As a not so interesting but pretty vivid side note, I got whacked in the face by a musette and now I'm sporting a nice bloody swollen lip....
Tomorrow, we continue the high mountain stages into more unchartered territory. We head into the far northwest corner of Catalunya over a demanding 212 km. The morning will come too fast with an early 10 am start after having a comfy 1 pm roll out over the past few days.
I hid from the camera today but here is a glimpse at the day:
The third stage of the "Volta" Ciclista a Catalunya, A.E. was a cold one, even with the altered route that kept us off the 2000-meter peaks and away from the alleged avalanche zones.
It didn’t do much to tone down this pack of top-notch climbers who were obviously itching to get into some harder climbs.
I got to take on some of those familiar roads around Girona again, but I can definitely say it was the fastest I’ve ever descended off the Col de Bracons!
I didn’t feel as strong as I’d hoped over the final climb but managed to rejoin the front group a few kilometers before the finish. Then a big crash tossed some chaos into the final moments.
Tomorrow’s stage will be a couple notches up from today’s regarding climbing and difficulty. Condition-wise, it will be another frigid one as we climb up to almost 2000 meters followed by a long downhill, which will likely include some icy, watery snow melt before a classic Catalunya finish at La Molina where the ski slopes are open and people will be looking at us wondering what in the world we are doing up there.
I have to admit, 11th place is tough. Being that close to top 10 but just outside of it. I keep telling myself that it could be worse....it could be 12th.
We kicked off Stage 2 of the "Volta" Ciclista a Catalunya, A.E. with some strong headwinds. Combine that with the fact we all know there are some extremely difficult mountain stages around the corner, and we kept a pretty slow pace for the first few hours.
Things ramped up and got a bit dicey when we hit the crosswinds in the second half of the stage, but the always bending and undulating roads were never the right combo to cause splits, especially considering the teams here are stacked with climbers.

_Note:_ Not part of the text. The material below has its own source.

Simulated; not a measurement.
{"step": "MoO(NH2)Cl* → MoO(NH)Cl* + H*", "face": "β-Mo₂N(001)", "about": "Part of a network of reactions for the thermal atomic layer deposition of Mo2N on itself. The slab was cut from the crystal at rev-vdW-DF2's lattice (a = 4.244, c = 7.987 Å), and is 10.3 Å thick, with its lowest 67% of atoms held and Mo and N outermost. In rev-vdW-DF2 it had the lowest surface energy of 12 endings with the film's own formula, of 8 low-index faces that aren't polar, each in its smallest cell. In rev-vdW-DF2's tests of this slab with Cl, CO and an adatom, a finer k-mesh than the energies' moved an energy of adsorption by up to 0.03 eV (1.3%), a wider cell (where the site was the same) by 0.01 eV (0.4%), and more held layers by 0.01 eV (0.6%), where the percentages are of those energies' mean size. In rev-vdW-DF2 3.5% of the bulk crystal's phonon modes are imaginary, down to 125i cm⁻¹, so it may distort, though this slab didn't. By that functional's static energies this ending would take up more N wherever the film is stable, so a lone fragment here binds to a face that would probably be partly covered. Vibrations are taken on a rigid slab, so by the reduced mass the stretch of a bond to one of its N, other than H's, can be a quarter or more too low. The film is taken to be this form of the crystal, though it may grow in another, or be amorphous.", "method": "Plane-wave PAW DFT in our DFT code. rev-vdW-DF2 made the structures and vibrations, from starts that learned potentials proposed, and r²SCAN+rVV10, optB88-vdW and RPBE are single points on those structures. optB88-vdW is close kin to rev-vdW-DF2, so their agreement shows little, and RPBE has no dispersion, so it binds large fragments too weakly. A star marks what is adsorbed. Each fragment is alone in its cell on a clean face, where a film that grows is crowded and rough. Energies are electronic, with no zero-point energy unless they say so. The slab is Mo72N36, with its lowest 72 atoms held, in a cell of 1.08 nm² by 25 Å, with a dipole correction. Its k-mesh is 2×2 shifted for structures and 3×3 shifted for energies, which are extrapolated from a Gaussian smearing of 0.2 eV. Each energy had a search for lower electronic states. rev-vdW-DF2's also tested for a magnet, and the other methods have spin only where it found one. Reactants and products are each at their lowest found, and apart, from runs that aren't among those timed here. Atoms count as bonded within 1.22 times the sum of their covalent radii plus 0.1 Å, and hollows of different stacking aren't told apart.", "search": "The learned potential PET-MAD began 18 scans and 40 guesses with the bonds half made, and refined the lowest, which it also tried at 24 other places. Another learned potential climbed from 32 copies of the lowest tops. DFT tried 3 of the lowest paths, and a lower one may exist. Moves between sites and conformers are taken to be faster than the step. One calculator jumped between all these structures, which is the likely cause of any warning on its trajectory's energy.", "known_errors": ["Against 15 barriers of small molecules on Ru, Rh, Ir and NiAl, derived from measurements (three are those of functionals that match molecular beams, one of them RPBE), the mean absolute error was 0.41 eV (46% of the mean size) in rev-vdW-DF2, 0.50 (55%) in r²SCAN+rVV10, 0.35 (39%) in optB88-vdW and 0.16 (18%) in RPBE. On average rev-vdW-DF2 put the 7 from the gas 0.56 eV (77%) too low, the 5 splittings on the surface 0.29 eV (31%) too low and the 3 recombinations 0.28 eV (22%) too high. In rev-vdW-DF2, 29 differences between them of over 0.2 eV (0.87 on average) were 58% off, and 86% had the right sign. So rev-vdW-DF2 missed our pass mark (0.2 eV and 25%, with differences under 50% off and 85% right in sign). RPBE met it. Trends between faces are barely tested. No measured case had a halogen, a precursor or a large ligand, or was on Mo or a silicide.", "In all 26 whole reactions that were checked against tabulated enthalpies (of metal halides, carbonyls and RuO₄), all four methods put the way from the gaseous precursor to the film too far uphill, by a mean 1.6 to 1.9 eV a molecule (47% to 57% of the mean size). Their spread doesn't show this error, and how it's shared among the steps is unknown.", "A random 162 steps were searched again on PET-MAD alone, about three times as hard and from another seed. In rev-vdW-DF2 its top was over 0.1 eV lower (about 14% of a typical barrier) in 24, and that much higher in 11. Only 10 of the lower ones were converged saddles that lead to the products, and those were at most 0.5 eV lower.", "As a test of the program alone, VASP made r²SCAN+rVV10 single points on the same structures for 83 steps of smaller fragments without spin. Its barriers differed from our DFT code's by a mean 0.003 eV (0.5% of their mean size), and by at most 0.01."], "outcome": "The top is a saddle that was converged on DFT's forces, with a negative curvature along its mode. DFT relaxations from its two sides gave the structures before and after it.", "top_above_the_reactants_eV": {"rev-vdW-DF2": 1.38, "r²SCAN+rVV10": 1.58, "optB88-vdW": 1.4, "RPBE": 1.38, "range": "0.20 eV, 14% of their mean size (0.20 eV without RPBE)"}, "reaction_energy_eV": {"rev-vdW-DF2": 0.2, "r²SCAN+rVV10": 0.34, "optB88-vdW": 0.22, "RPBE": 0.2, "range": "0.14 eV, 58% of their mean size (0.14 eV without RPBE)", "signs": "agree"}, "rates": {"about": "By transition-state theory, at kT/h over the highest in free energy of the top and the two sides, with no tunnelling, diffusion or count of equivalent paths. Where two fragments meet, a constant is per site, and is to be multiplied by both coverages. The adsorbate's atoms vibrate harmonically on a rigid slab, with imaginary modes and those under 50 cm⁻¹ raised to that, which understates the entropy of what is loosely bound.", "°C": [200, 300, 400], "forward": {"rev-vdW-DF2_zero_point_change_to_the_top_eV": -0.21, "rev-vdW-DF2_prefactor_over_the_top_at_300_°C_per_s": "1.0e+13", "log10_rate_constant_per_s": {"rev-vdW-DF2": [0.5, 2.7, 4.3], "r²SCAN+rVV10": [-1.6, 1.0, 2.8], "optB88-vdW": [0.2, 2.5, 4.1], "RPBE": [0.5, 2.8, 4.3], "range": [2.1, 1.8, 1.5], "range_without_RPBE": [2.1, 1.7, 1.5]}}, "backward": {"rev-vdW-DF2_zero_point_change_to_the_top_eV": 0.0, "rev-vdW-DF2_prefactor_over_the_top_at_300_°C_per_s": "1.0e+13", "log10_rate_constant_per_s": {"rev-vdW-DF2": [0.4, 2.6, 4.2], "r²SCAN+rVV10": [-0.2, 2.2, 3.8], "optB88-vdW": [0.4, 2.6, 4.2], "RPBE": [0.5, 2.7, 4.2], "range": [0.7, 0.5, 0.4], "range_without_RPBE": [0.6, 0.4, 0.4]}}}, "in_rev-vdW-DF2": {"apart": {"MoO(NH2)Cl*": "Mo to 4 Mo; Cl to 1 Mo; N to 1 Mo; O to 1 Mo", "MoO(NH)Cl*": "Mo to 4 Mo; Cl to 1 Mo; N to 1 Mo; O to 1 Mo", "H*": "H to 4 Mo"}, "along_the_path": {"before": {"eV_against_the_top_on_the_structures_mesh": -1.21, "parting_N3–H4_Å": 1.02, "bonded": "Mo to 4 Mo; Cl to 1 Mo; N to 1 Mo; O to 1 Mo"}, "top": {"eV_against_the_top_on_the_structures_mesh": 0.0, "parting_N3–H4_Å": 1.4, "bonded": "Mo to 4 Mo; Cl to 1 Mo; N to 1 Mo; H to 1 Mo; O to 1 Mo"}, "after": {"eV_against_the_top_on_the_structures_mesh": -1.12, "parting_N3–H4_Å": 2.8, "bonded": "Mo to 4 Mo; Cl to 1 Mo; N to 1 Mo; H to 4 Mo; O to 1 Mo"}}, "at_the_top": {"bonds_to_the_slab_Å": {"Mo1–Mo(s)": [2.73, 2.77, 2.9, 3.12], "Cl2–Mo(s)": [2.55], "N3–Mo(s)": [2.09], "H4–Mo(s)": [1.94], "O6–Mo(s)": [2.06]}, "own_bonds_Å": {"Mo1–Cl2": 2.42, "Mo1–N3": 1.93, "N3–H5": 1.03, "Mo1–O6": 1.81}, "bader_charge_e": -1.03, "bader_charges_e": {"Mo1": 1.25, "Cl2": -0.6, "N3": -1.08, "H4": 0.01, "H5": 0.37, "O6": -0.97}, "work_function_eV": {"clean": 4.15, "with_it": 4.17}, "d_band_centre_of_the_bonded_atoms_when_clean_eV": -0.3, "largest_move_of_a_slab_atom_Å": 0.18, "wavenumbers_cm-1": "1280i 82 86 108 181 183 203 268 310 385 420 533 619 662 730 948 1252 3324", "structure_Å": "Mo1 0.00 0.00 1.75; Cl2 1.98 -1.26 2.34; N3 -1.30 -1.42 1.81; H4 -1.64 -2.59 1.14; H5 -2.15 -1.30 2.38; O6 -0.93 1.55 1.90; Mo(s) 1.72 1.60 -0.30; Mo(s) -1.25 -1.33 -0.28; Mo(s) -1.15 1.65 -0.15; Mo(s) 1.76 -1.23 -0.20"}}, "run_times": ["a search for a fragment's poses with the learned potential PET-MAD (114 atoms): 842 s on 16 vCPUs (AMD EPYC).", "a search for a step's saddles with the learned potential PET-MAD (114 atoms): 950 s on 16 vCPUs (AMD EPYC).", "rev-vdW-DF2 search for a saddle and its ends in our DFT code, with the learned potential PET-MAD choosing the steps, 2 runs (114 atoms): 724 to 1,070 s each on 16 vCPUs (Intel Xeon).", "rev-vdW-DF2 relaxation of a slab in our DFT code (108 atoms): 56 s on 16 vCPUs (AMD EPYC).", "rev-vdW-DF2 single point on a slab in our DFT code, with a search for lower electronic states, 3 runs (108 to 114 atoms): 35 to 1,927 s each on 16 vCPUs (AMD EPYC, Intel Xeon).", "r²SCAN+rVV10 single point on a slab in our DFT code, with a search for lower electronic states, 2 runs (108 to 114 atoms): 332 to 439 s each on 16 vCPUs (Intel Xeon).", "optB88-vdW single point on a slab in our DFT code, with a search for lower electronic states, 2 runs (108 to 114 atoms): 100 to 247 s each on 16 vCPUs (Intel Xeon).", "RPBE single point on a slab in our DFT code, with a search for lower electronic states, 2 runs (108 to 114 atoms): 180 to 207 s each on 16 vCPUs (Intel Xeon).", "searches for saddles and their ends with a learned potential, and not DFT (114 atoms): 15 s on one shared H100.", "rev-vdW-DF2 force constants of an adsorbate by finite differences in our DFT code (114 atoms): 616 s on 16 vCPUs (AMD EPYC)."]}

The final five-kilometer climb, which peaked 10 km before the finish, was a big effort on a wide sweeping road and I was once again reminded of the depth of the field at World Tour races. I was punching tickets of riders getting dropped for the final couple kilometers of the climb and digging deep to make it over with the front group.

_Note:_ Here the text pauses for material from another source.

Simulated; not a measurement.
{"formula": "Sc4O4Se3", "space_group": "Amm2", "property": "large polarons", "method": {"name": "r²SCAN, by Fröhlich's model and Feynman's solution of it, from the band masses, the Born charges and the vibrations at Γ", "program": "dft", "known_error": "In our tests on six simple semiconductors and halides, the electrons' coupling lay within 20% of the value that follows from measurements in five (listed by Devreese, arXiv:cond-mat/0004497) and was half of it in CuCl (whose measured phonon we took from memory), and holes, edges of d or f bands and compounds of Pb, Bi or Po weren't tested."}, "notes": ["Spin–orbit coupling is left out. Where an edge is made of the levels of Se, other than s levels, it can change that carrier's mass severalfold, and the other values change with the mass.", "Masses are in electron masses, at the polar phonons' energy from each band edge, and α is the Fröhlich coupling. The model leaves out short-range forces, which can trap a carrier whatever its α.", "Here k is in the reciprocal vectors of the cell that is given."], "caution": "Some of these results are doubtful; see the notes after them.", "values": {"electron_frohlich_coupling": null, "electron_polaron_binding_meV": null, "electron_polaron_mass_m_e": null, "hole_frohlich_coupling": null, "hole_polaron_binding_meV": null, "hole_polaron_mass_m_e": null, "mean_longitudinal_polar_phonon_meV": null}, "structure": {"cell": {"a": 8.048, "b": 3.58, "c": 11.667}, "sites": [["Sc", "2a", 0, 0, 0.0093], ["Sc", "2b", 0.5, 0, 0], ["Sc", "4c", 0.2411, 0, 0.3462], ["O", "2a", 0, 0, 0.4236], ["O", "2b", 0.5, 0, 0.4063], ["O", "4c", 0.246, 0, 0.9388], ["Se", "2a", 0, 0, 0.6968], ["Se", "4c", 0.3492, 0, 0.6712]], "relaxed_in": "r²SCAN", "starting_structure": "a calculated one, made by putting other elements into a structure from the Materials Project or the Crystallography Open Database and relaxing it with the learned potential PET-OMat"}, "ground_state": {"method": "r²SCAN", "program": "dft", "energy_above_hull_meV_per_atom": 49, "magnetic_order": "none"}, "notes_on_the_results": {"notes": ["A vibration at Γ is imaginary, at 25i cm⁻¹, so the crystal would distort. That vibration's kinetic energy is 96% Se.", "ε∞ is 11.49. What follows is for the undistorted crystal, and leaves out any vibration that stays imaginary with the long wave's own field. By the others, 1/ε∞ − 1/ε₀, as a mean over directions, is 0.0702. The longitudinal polar modes that screen most lie between 14 and 73 meV. One mean stands for them only roughly. Of all this, only ε∞ counts as a value.", "Electrons, at the zone-boundary point k = (0.5, 0, 1): the conductivity mass is 0.19, and α uses ⟨√m⟩² = 0.43. Summed over the polar modes, α is 1.05, and with a mean phonon of 42 meV the length √(ħ/2mω) is 14.5 Å. The polaron is bound by 45.0 meV, and its mass is 0.26. With the band's anisotropy, the coupling is taken to add to the polaron's mass as α = 1.71 would in a round band. By direction and band, the masses run from about 0.066 to 4.0 or more, so one mass stands for them only roughly. None of these numbers for the electrons counts as a value, since the crystal would distort, and since in r²SCAN another valley at the zone-boundary point k = (0.5, 0, 0), or a flat stretch of the band, lies within 0.05 eV of their edge, and the model leaves that out.", "Holes, at the zone-boundary point k = (0.5, 0, 0): the conductivity mass is 0.50, and α uses ⟨√m⟩² = 0.58. Summed over the polar modes, α is 1.08, and with a mean phonon of 38 meV the length √(ħ/2mω) is 13.1 Å. The polaron is bound by 41.6 meV, and its mass is 0.64. With the band's anisotropy, the coupling is taken to add to the polaron's mass as α = 1.31 would in a round band. By direction and band, the masses run from about 0.26 to 1.5 or more, so one mass stands for them only roughly. Another valley at the zone-boundary point k = (0.5, 0.5, 0.5), 0.11 eV further from the gap, is left out. None of these numbers for the holes counts as a value, since the crystal would distort.", "With so narrow a calculated gap, ε∞ and a light band's mass can be far off, and the polarons' values with them.", "The remaining notes are on the crystal's structure and ground state.", "At its size, the gap in r²SCAN is typically 20 to 40% too narrow, by our tests, and can be under half the real one."]}, "run_times": {"this_property": ["r²SCAN DFPT Γ-point phonons, permittivity and Born charges with their ground state (11 atoms, 144 k-points, 864-point k-mesh for the density and further k-points of its own for the field's response): 1.7 min on 16 vCPUs (AMD EPYC).", "r²SCAN DFPT Γ-point phonons with their ground state (11 atoms, 576 k-points): 7 s on one H100 GPU.", "r²SCAN single point with band energies, 7 runs (11 atoms, 144 k-points): from 11 s (bands at 11 k-points) to 63 s (bands at 56 k-points) on 4 vCPUs, summing to 2.7 min.", "Together these used 38 vCPU-minutes and 7 s of an H100."]}}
0.6607, 0.6967, 0.6854], ["O", 0.614, 0.5253, 0.8774], ["O", 0.52, 0.8181, 0.7117], ["O", 0.3862, 0.2408, 0.8584], ["Sr", 0.1935, 0.0225, 0.6338], ["O", 0.2846, 0.7799, 0.6749], ["Sr", 0.9253, 0.6142, 0.6321], ["O", 0.267, 0.8589, 0.7948], ["O", 0.3709, 0.9839, 0.7256], ["Sr", 0.3657, 0.4545, 0.8595], ["O", 0.8397, 0.6887, 0.9632], ["O", 0.0056, 0.3726, 0.694], ["O", 0.2263, 0.3747, 0.5994], ["O", 0.6471, 0.3077, 0.9641], ["O", 0.0569, 0.832, 0.8516], ["O", 0.4522, 0.9816, 0.9665], ["Sr", 0.6133, 0.689, 0.9388], ["O", 0.8252, 0.4225, 0.7395], ["O", 0.3541, 0.1903, 0.6007], ["O", 0.8176, 0.8666, 0.7215], ["Hf", 0.1453, 0.4795, 0.8235], ["O", 0.6406, 0.745, 0.7723], ["Sr", 0.6411, 0.0984, 0.9379], ["Hf", 0.2914, 0.815, 0.7546], ["O", 0.017, 0.0209, 0.601], ["O", 0.1583, 0.0644, 0.9209], ["Hf", 0.8182, 0.3626, 0.6994], ["Sr", 0.0537, 0.6097, 0.8719], ["Sr", 0.3889, 0.2325, 0.9468], ["O", 0.5993, 0.7735, 0.5992], ["O", 0.165, 0.8198, 0.6026], ["Sr", 0.9708, 0.121, 0.7036], ["O", 0.8482, 0.1878, 0.965], ["O", 0.9633, 0.3132, 0.8025], ["O", 0.0239, 0.5192, 0.9635], ["O", 0.8671, 0.6868, 0.797], ["Hf", 0.0649, 0.8034, 0.811], ["Sr", 0.3975, 0.7756, 0.6282], ["Sr", 0.056, 0.3067, 0.6344], ["O", 0.9952, 0.0023, 0.9674], ["Hf", 0.4772, 0.9631, 0.6877], ["O", 0.4653, 0.2588, 0.7742], ["Sr", 0.4933, 0.7846, 0.8116], ["Sr", 0.8349, 0.492, 0.935], ["O", 0.6644, 0.3637, 0.6015], ["Sr", 0.0211, 0.1849, 0.9351], ["O", 0.5591, 0.5158, 0.7187], ["O", 0.1521, 0.8607, 0.9672], ["O", 0.7721, 0.4265, 0.6652], ["O", 0.8096, 0.3838, 0.8874]]}, "structure_after_r2scan": {"lattice_angstrom": [[9.228, 5.328, 0.0], [-9.228, 5.328, 0.0], [0.0, 0.0, 48.369]], "sites_fractional": [["Si", 0.002, 0.4934, 0.5697], ["Si", 0.1646, 0.8315, 0.5692], ["Si", 0.9991, 0.0029, 0.5688], ["Si", 0.1734, 0.3359, 0.5674], ["Si", 0.3326, 0.669, 0.5573], ["Si", 0.3304, 0.1641, 0.5682], ["Si", 0.5028, 0.5017, 0.556], ["Si", 0.6499, 0.8201, 0.5673], ["Si", 0.4959, 0.0022, 0.5671], ["Si", 0.6703, 0.3396, 0.5694], ["Si", 0.8313, 0.6701, 0.5679], ["Si", 0.8287, 0.1614, 0.5704], ["C", 0.1632, 0.6637, 0.5541], ["C", 0.3294, 0.9986, 0.5541], ["C", 0.1669, 0.1677, 0.5541], ["C", 0.3345, 0.5022, 0.5515], ["C", 0.4977, 0.8366, 0.552], ["C", 0.4997, 0.3326, 0.5539], ["C", 0.6675, 0.6678, 0.5517], ["C", 0.8249, 0.9929, 0.5559], ["C", 0.6665, 0.1697, 0.5554], ["C", 0.8372, 0.503, 0.5555], ["C", 0.0, 0.8351, 0.555], ["C", 0.0001, 0.3284, 0.5553], ["Si", 0.165, 0.6665, 0.5141], ["Si", 0.3314, 0.9997, 0.5153], ["Si", 0.1654, 0.1655, 0.5153], ["Si", 0.3322, 0.4993, 0.5122], ["Si", 0.5006, 0.8355, 0.5133], ["Si", 0.5003, 0.3319, 0.514], ["Si", 0.6688, 0.6682, 0.5131], ["Si", 0.8317, 0.9988, 0.516], ["Si", 0.6676, 0.1681, 0.5159], ["Si", 0.8347, 0.5, 0.5159], ["Si", 0.0007, 0.8342, 0.5157], ["Si", 0.9985, 0.3307, 0.5158], ["C", 0.1667, 0.5, 0.5016], ["C", 0.3333, 0.8333, 0.5016], ["C", 0.1667, 1.0, 0.5016], ["C", 0.3333, 0.3333, 0.5016], ["C", 0.5, 0.6667, 0.5016], ["C", 0.5, 0.1667, 0.5016], ["C", 0.6667, 0.5, 0.5016], ["C", 0.8333, 0.8333, 0.5016], ["C", 0.6667, 1.0,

We planned to help my BMC teammate Danilo Wyss in the sprint, but after seeing he wasn’t there, I thought I could give it a try. A technical final few km had me regretting not studying the roadbook more closely this morning but in my defense, the racebook maps look like they were drawn by a kindergartner, so it ends up being basically virtual recon.
I did my best to position myself and sprint and finished just outside the top 10 in 11th position. The next three days will be a massive load, especially with the frigid temps up in the Pyrenees. There’s talk of about rerouting some stages, but we haven’t heard any official word yet. Now that Spain’s favorite rider is leading the race, I’d say there is a better chance they'll decide to keep us slightly warmer and hopefully safer, but knowing Tejay is climbing great, I’m not sure how I feel about that.
The opening stage of the "Volta" Ciclista a Catalunya, A.E. was definitely enjoyable because it was a rare opportunity to race on some familiar roads around my European home in Girona. The spectacular coast sections are some of my favorites, and while we didn’t really have a chance to soak up the views, it's always nice to know where you are and what’s coming next.
Physically, the race rhythm took a bit of an adjustment after spending the past three weeks training. Fortunately, the profile and tactics were in line with this transition. But it only gets hillier, harder, and probably a lot colder from here, so I appreciate today as a good way to start.